I have a question? Are you a fan of the TV Show, This Is Us?
If not, you should be. 😛
In this week’s episode Kevin is talking to his niece, Tess, and they’re talking about the anxiety and fears that are often attached when you’re trying to figure out who you are as a person.
And then Kevin says, and this is what got me, “I don’t think we figure out exactly who we are all at once. I think it happens over a long period of time, like piece by piece.”
He continued: “Take me for instance: A couple years ago, I get close with your dad and I find a piece of myself. And then I meet your aunt and I find another piece of myself. I think that’s sorta how it works, you know? I think we go through this life slowly but surely, just collecting these little pieces of ourselves that we can’t really live without until eventually we have enough of them we feel whole.”
When I was a little girl I wanted to be a teacher. I loved kids! I begged to babysit every opportunity I had. And, get this, I wanted 26 kids of my own. (Imagine? My poor uterus!)
When I got older I wanted to sing. I don’t know if you’ve ever heard me sing but, in the brutally honest words of something Simon Cowell once said to a contestant, “Does God have a return policy? If He gave me that voice I’d give it back.”
When I was finally old enough to work though, guess where I got my foot in the door? Restaurant work!
When I was born, I was immediately born into a family of Jehovah’s Witnesses.
When I was a pre-teenager my parents left the Witnesses and became Baptists (Christians). I spent all of my teen years as a Christian until this is what defined me.
As an early adult I began questioning what I believed in, who I was, what I wanted to do. My answer, after a lot of soul searching, was LOVE. That’s what was real to me. That I love others, love the Earth (my home), and love myself.
However, despite this awakening, I have still spent so many years now trying to figure it out. What my purpose is, what my calling is, what sets my soul on fire.
When I watched this episode of This Is Us and I heard what Kevin said, it made sense in such a real way!
Because maybe our lives are not supposed to be figured out. At least not all at once. Maybe the answers we’re looking for lie in each moment, in every risk we take, every friend we meet, & every memory we make.

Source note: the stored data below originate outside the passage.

Predictions of a model fitted to DFT for real and hypothetical materials.

Calculations on ZrPd5 (P-62m) with ML-r2SCAN meta-GGA yield a formation enthalpy of -0.58 eV/atom.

* Ru [Im-3m], dilute Al solute: ML-r2SCAN heat of solution with respect to the pure elemental solute -1.14 eV
* K₂(NO₃)(N₃) [P-42₁m, no. 113]: ML-r2SCAN+rVV10 predicted band gap 2.47 eV
* Ba3CaTi3O10 [P-1]: ML-HSE06 ε_inf 4.37
* RuAl₂ [P6₂22, no. 180]: ML-r2SCAN average lattice thermal conductivity κL at 300 K without isotope scattering (Boltzmann transport equation, r2SCAN) 13.9 W/mK
* Sr on InAs(001): ML-r2SCAN specific interfacial energy -3.13 J m⁻²
* PO(AsO₄) [C2, no. 5]: ML-r2SCAN ε_inf 3.05
* SrTiO₃(100) [Pm-3m]/GeO₂(110) [P4₂/mnm] junction: ML-r2SCAN+rVV10 (remark: this method failed a lab check) work of separation per unit area 1.23 J m⁻²
* NiGeTe [P2₁/c, no. 14]: ML-r2SCAN predicted band gap 0.00 eV
* Ta3B4 [P-3m1], (10-10) surface: ML-r2SCAN WF 4.13 eV
* Sc3In2CuIr6 [P4/m], (211) surface: ML-r2SCAN adsorption energy E_ads of H at the r2SCAN level -1.09 eV
* Fm-3m TaN(100) on P-6m2 MoP(10-11): ML-r2SCAN+rVV10 (remark: this method failed a lab check) work of separation per unit area 3.21 J m⁻²
* C28H28MnN6O12 [P-1]: ML-r2SCAN+rVV10 electron effective mass 6.2 m_e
Output of a DFT surrogate for materials that may not exist (not calculations).

Crystal; Space group; System; Theory; Remark; Result
Sc4Ca3O8; C2/m, no. 12; neutral calcium-site vacancy, μ_Ca at the Ca-rich limit; ML-r2SCAN meta-GGA; -; ΔEf 1.37 eV
rock-salt LiF (100)/monoclinic InGa3N4 (010) [wurtzite (11-20)] heterostructure; -; -; ML-r2SCAN+rVV10 with HSE06 band edges; -; ΔEv (LiF relative to InGa3N4) -4.50 eV
film of cubic NaCl (100) on trigonal SiO2 (01-11); -; -; ML-r2SCAN+rVV10; this method failed a lab check; ideal work of separation 0.70 J/m²
IrTiCa2O6; P21/c, no. 14; neutral oxygen-site vacancy, μ_O at the O-rich limit; ML-r2SCAN meta-GGA; -; ΔEf 3.88 eV
K2RaC2O6; R-3m, no. 166; -; ML-r2SCAN meta-GGA; -; electron effective mass 0.62 m₀
CuMgTi; Cmcm, no. 63; -; ML-r2SCAN+rVV10; -; bulk modulus B0 89 GPa
InAs/AlGaAs (Al content 81.25%) heterojunction, strained to GaAs (110); -; -; ML-HSE06+SOC; this method failed a lab check; ΔEv (InAs relative to Al0.8125Ga0.1875As) 0.86 eV
Ga3La3B2P2S6O11; P-1, no. 2; -; ML-r2SCANh; without LO-TO splitting; highest-frequency Γ mode without LO–TO splitting 1492 cm-1
NbW3B4; Pmm2; -; ML-DFT (PBEsol); -; estimated band gap Eg 0.00 eV
Cs3Ho3Mg3SiAgTe11; P-1, no. 2; 300 K; ML-r2SCAN+rVV10; -; isotopically pure lattice thermal conductivity 0.44 W m-1 K-1
RuAl (110) on a tungsten carbide-type TaN (10−10) substrate; -; -; ML-r2SCAN+rVV10; this method failed a lab check; ideal work of separation 2.85 J/m²
LiLa6CoSn2S16; P-1; -; ML-r2SCAN meta-GGA; -; G-modulus 26.1 GPa
Sc2Sb on BAs(110); -; -; ML-r2SCAN meta-GGA; -; interface energy E_int -0.29 J/m²
Lu5Si3 on Si(111), with segregated La; -; -; ML-r2SCAN with HSE06 band edges; this method failed a lab check; n-type barrier height 0.27 eV
Zr3Si2/SiGe (001) interface; -; -; ML-r2SCAN with HSE06 band edges; this method failed a lab check; n-type barrier height 0.46 eV
PaKO2Se; P4mm, no. 99; -; ML-r2SCAN meta-GGA; -; electron effective mass 16.7 m₀
Sn2GeSe6; P-4, no. 81; -; ML-r2SCAN+D4; -; estimated band gap Eg 1.57 eV
BaSrScFeSnO3; P4/nmm; (203) surface; ML-r2SCAN meta-GGA; -; workfunction 2.36 eV
AlAs0.3125P0.5625Sb0.125/Al0.375Ga0.625As0.6875Sb0.3125 heterojunction, strained to GaP (001); -; -; ML-HSE06+SOC; this method failed a lab check; ΔEv (AlAs0.3125P0.5625Sb0.125 relative to Al0.375Ga0.625As0.6875Sb0.3125) -0.87 eV
(0 1 0) Fe2CoN3 surface; Imm2, no. 44; -; ML-r2SCAN meta-GGA; -; workfunction 4.97 eV
Y31PdSb32; P-43m, no. 215; -; ML-r2SCAN+rVV10; -; bulk modulus B0 63 GPa
(0 0 1) In8Co9Sb2 surface; P-1, no. 2; -; ML-r2SCAN meta-GGA; -; workfunction 4.35 eV
FeTl2SiSe4; Pm, no. 6; -; ML-r2SCAN+rVV10; -; electron effective mass 2.31 m₀
Be3ZnTe4; P-43m, no. 215; substitutional aluminum impurity at the zinc site, in the growth regime where the defect forms most readily; ML-r2SCAN with HSE06 band edges; further charges may be stable; defect formation enthalpy with the Fermi energy at midgap 0.53 eV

Estimates, from a fitted model

For each compound: ML-estimated lowest direct gap [eV]; ML-estimated Debye temperature [K]
Cu₀.₉₈Ag₀.₀₂I 2.6, 170
Al1.02In1.96Ga1.02P3.68As0.32 2.3, 360
SiVTe₃ 1.1, 220
CaCu3Zr4O12 2.4, 570
Ca₂.₆₁Nd₁.₃₉Bi₃ 0.57, 190
B₀.₀₄C₀.₉₆ (Fd3̄m, no. 227) 5.5, 1900
Al0.13Ga1.87O3 5.2, 570
SiNiMoO6 3.1, 510
BeAg4Ge2S7 2.5, 250
Ga0.9In0.1Sb 0.76, 260
Rb₂AgBi(IBr₂)₂ 2.4, 130
InWNO₂ 1.2, 390
Ho₃GaTe₆ (Cmc2₁, no. 36) 1.1, 190
AgIn₀.₉₇Ru₀.₀₃S₂ 1.7, 210
Si₀.₅Ge₀.₅S 2.4, 270
SnSO (P3̄m1, no. 164) 3.2, 290
Eu₂HoIrO₆ 1.5, 350
V₂S₅ 1.1, 330
(ScH₃OH₃)₃Bi₂Br₉ 2.9, 160
In8H16NiN8Pt (P-1) 2.4, 260
K₃Au₀.₇H₀.₃Se₂ 2.9, 150
TlCl₃ 3.6, 120
Ag₂BiI₄.₅Br₀.₅ 1.9, 110
HfFN 3.9, 420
# Properties predicted by machine learning for possibly hypothetical materials (not simulated directly)

Q: What does ML-HSE06 + spin-orbit coupling give for the ZnCdTe (Zn fraction 0.0625)–ZnCdTe (Zn fraction 0.5) heterointerface on CdTe(001) (remark: this method failed a lab check)?
A: The valence-band offset (first layer minus the second layer) is -0.10 eV.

1. NaSnO(PO4) (C2/c): ML-DFT-r2SCAN hole effective mass 3 m_e
2. Ca2LiAgBr3Cl3(11-20) surface (R3): ML-r2SCAN+rVV10 surface energy 0.4 J/m2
formula & symmetry & system & functional & workfunction [eV] \\
\hline
Hf2CoTl & P4/mmm & (102) surface & ML-r²SCAN & 4.2 \\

# Learned estimates of DFT results for materials that may not exist

Task: estimate the ML-r2SCAN with HSE06 band edges result for antimony on the carbon site (Sb$_\text{C}$) in AlC$_{2}$P (space group P$\bar{4}$m2, no. 115) (at the defect's most favorable μ limit) (remark: further charges may be stable).
Answer: defect formation enthalpy with the Fermi energy at midgap 4.20 eV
At the ML-r2SCAN+U level, Sr₂VP₄AtO₁₆ [C2/m, No. 12] shows a widest gap in the phonon density of states of 168 cm^-1. According to ML-r²SCAN, Ta₃Zr₃C [P3m1, No. 156] has a L* (CIELAB colour) of 77.9. At the ML-r²SCAN level, ZrSi2N3 [Immm] shows an average volume per atom of 11.1 Å^3/atom. According to ML-r²SCAN, BaRhIrTa₂ [I4̄m2, No. 119] has a reflectance (λ = 633 nm) of 44.5 %. At the ML-r2SCAN+rVV10 and r2SCAN level, N₆H₆Li₂O₆ [C2/m, No. 12] shows a valence-band Fröhlich constant of 5.6. According to ML-r2SCAN+rVV10 with HSE06 band edges, the trigonal HfSe₂(0001)/cubic GeTe(111) heterojunction has a conduction-band offset (HfSe₂ minus GeTe) of -0.27 eV. At the ML-r²SCAN level, Co₃Ni₂Pd [C2/m, No. 12] shows a ρλ figure of merit along the worst transport axis of 10.6 ×10⁻¹⁶ Ω m². At the ML-r2SCAN+U level, BaSrFe₂Ni₄O₈ [P3̄m1, No. 164] shows a cv at 298 K of 0.468 kJ/(kg K). At the ML-r2SCAN+U level, Sr₃CoFeO₆ [Cmcm, No. 63] shows a largest local moment of 3.82 μ_B. According to ML-r²SCAN, ZnGaAl [P4₂/mmc, No. 131] has a reflectance (λ = 550 nm) of 84.5 %. According to ML-r2SCAN+rVV10 shifted to the HSE06 gap, CaGa2Br8 [C2/m] has a Δn (long-wavelength limit) of 0.052. At the ML-r²SCAN level, Y3NiCr2 [Cmmm] shows a ρ × λ (best axis) of 18.2 ×10⁻¹⁶ Ω m². At the ML-r2SCAN+rVV10 level, Ba₃Sc₂ZrAs₆ [C2/m, No. 12] shows a small-sphere absorption in water over the 400–700 nm range of 17.4 μm²/μm³. According to ML-r2SCAN shifted to the HSE06 gap, Y₆MnSn₂S₁₄ [P3, No. 143] has an Abbe value of 11.9. According to ML-r²SCAN, Rh₁₂HfGa₆ [P42₁2, No. 90] has a density of states at the Fermi energy of 0.61 per eV per atom. According to ML-r²SCAN, ScIrPd [Pnma, No. 62] has a Young's modulus E of 168 GPa. According to ML-r²SCAN, ScYNiIr [F4̄3m, No. 216] has a luminous transmittance of a 10 nm thick film of 43.6 %. According to ML-r²SCAN, CaRu₃P₂ [C2/m, No. 12] has a mean imaginary dielectric constant ε₂ due to interband transitions at wavelengths of 800 to 2500 nm of 35.1. According to ML-r2SCAN+rVV10, Sc(NO₃)₃ [P2₁/c, No. 14] has a density ρ of 2.37 g/cm3. At the ML-r2SCAN+rVV10 level, Pt₄OS₃ [C2/c, No. 15] shows a cohesive energy of 5.03 eV atom⁻¹. At the ML-r2SCAN, against HSE06's band edges level, F in an interstitial position in NiCN₂ [I4̄2d, No. 122] shows a deepest defect level measured from the nearest band edge of 1.01 eV. At the ML-r2SCAN+rVV10 with HSE06 band edges level, a cubic Fe(100)/cubic AlAs(100) Schottky contact, fit 2 (remark: this method failed a lab check) shows a p-type SBH of 0.88 eV. At the ML-r²SCAN level, NaLiY₆In₄ [C2, No. 5] shows a small-sphere absorption in water over the 700–1350 nm range of 4.97 μm²/μm³. According to ML-r2SCAN shifted to the HSE06 gap, Ba₃CaMg₄F₁₆ [Cm, No. 8] has an optical absorption coefficient for vertical transitions at a wavelength of 589 nm of 0.0 per μm.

Formula	Space group	Case	Functional	Result
monoclinic CuSn2Bi3	No. 9	-	ML-HSE06 with spin-orbit coupling	predicted band gap 0.0 eV
DyTmTaVSi4	Pnma	(210) surface	ML-r2SCAN+rVV10	work function 4.1 eV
Neural-network predictions for possibly hypothetical materials (not simulated directly).

Y12Ir5Rh (Immm) by ML-DFT (r2SCAN) → ωp,min 1.7 eV
Sr2Rh2Sb (C2/c) by ML-DFT (r2SCAN) → ωp,min 1.2 eV
YV2Ge2 (I4/mmm) by ML-DFT (r2SCAN) → ωp,min 2.1 eV
WNi8Ag2 (P-1) by ML-DFT (r2SCAN) → ωp,min 2.4 eV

| Compound | Functional | Remark | Valence band offset E_v(NaTa₀.₂₅Nb₀.₇₅O₃) − E_v(PbTiO₃) [eV] |
|---|---|---|---|
| NaTa₀.₂₅Nb₀.₇₅O₃/PbTiO₃ on AgNbO₃(001) | an ML model of a dielectric-dependent hybrid + SOC | this method failed a lab check | -1.20 |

ML-r2SCAN+rVV10 with HSE06 band edges predicts that substitutional Ta on the W site (Ta_W) in WSeS (tungsten sulfide selenide) (P-6m2) (remark: further charges may be stable) has a (0/1−) level relative to the valence band maximum of 0.08 eV.
ML-DFT (r2SCAN) gives the (001) surface of Mg2WO5 (Pnma) a surface energy per unit area of 0.61 J m⁻².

Output of a DFT surrogate for known or invented materials (not first-principles results).

compound, symmetry, method, cohesive energy [eV/atom]
ZrTaBi, I4/mmm, ML-r²SCAN, 5.52
CaSrFeNbAs4, P-421m, ML-r²SCAN, 4.10
NaRhBr4, Pnc2, ML-r²SCAN+rVV10, 3.08
Zn2SrO3, R32, ML-r²SCAN, 4.26
BaSrIn2Se5, Pna21, ML-r²SCAN+rVV10, 4.01
BaMg2In2, I4/mmm, ML-r²SCAN, 2.47
Zn2SbN3, Cc, ML-r²SCAN+rVV10, 3.46
Ca2Au3Co, Pmm2, ML-r²SCAN, 3.69
Cs2Ba3USe6, Fmmm, ML-r²SCAN+rVV10, 4.51
Fe3Ni8B12Ru, Cmcm, ML-r²SCAN, 5.69
Li5ScS4, Immm, ML-r²SCAN+rVV10, 4.13
Sn4As2Se, P-1, ML-r²SCAN+rVV10, 3.40
Se13H9Sn2N3O4, Pc, ML-r²SCAN+rVV10, 3.39
Sc2Zr2Ta7N9, R-3m, ML-r²SCAN, 7.43
Cs4K3Na2I9, P4/mcc, ML-r²SCAN+rVV10, 2.81
NaCoH4, Cmcm, ML-r²SCAN, 2.65
Rb2HgZn4As4, Cmcm, ML-r²SCAN, 2.18
Hf2AsO4, P-3, ML-r²SCAN+rVV10, 6.97
YHfZr4SiNbO16, P-42m, ML-r²SCAN, 7.29
GaSnAs, P213, ML-r²SCAN, 3.11
ScMnAl2, P63/mmc, ML-r²SCAN, 4.02
Y2CuO4, Cmce, ML-r²SCAN, 6.28
ordered Ca0.5Ba0.5Mo3Te4, P1, ML-r²SCAN+rVV10, 4.48
Mg2FeNa2, P4/mbm, ML-r²SCAN, 1.88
{"formula": "ZnAl4Be3As4O4", "sg": "Pmc2_1", "xc": "ML-r2SCAN meta-GGA", "electronic permittivity": 6.06}
{"formula": "ThSc2In10Te2S12", "sg": "Cm", "xc": "ML-r2SCAN meta-GGA", "formation energy [eV per atom]": -1.02}
{"formula": "LaSb (100) contact to MgB4 (100)", "xc": "ML-r²SCAN+rVV10 with HSE06 band edges", "remark": "this method failed a lab check", "electron barrier [eV]": 1.12}
{"formula": "amorphous Al0.8Sr0.2O1.4 on top of 4H-SiC", "xc": "ML-r²SCAN with hybrid band edges", "remark": "a learned potential made the glass; this method failed a lab check", "electron barrier [eV]": 0.86}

There are no rules. You don’t have to have ONE job your whole life. You don’t have to like ONE flavor of ice cream. You don’t have to date the same person FOREVER if you’re unhappy. You don’t have to have all the answers in a fishbowl all at once.
And even if you do, even if you think you have figured out your life, you have a grand plan, you know what you love and who you are….the Universe can throw a stick in your path that will derail all of that and you’re back to square one.
So, moral is, just enjoy the ride. Enjoy the pieces. Enjoy that cup of coffee, that hug your child just gave you, the book you’re reading, your family & your friends.
Because at the end of the day, all these little things are telling your story and helping you figure out who you are and where you’re supposed to be.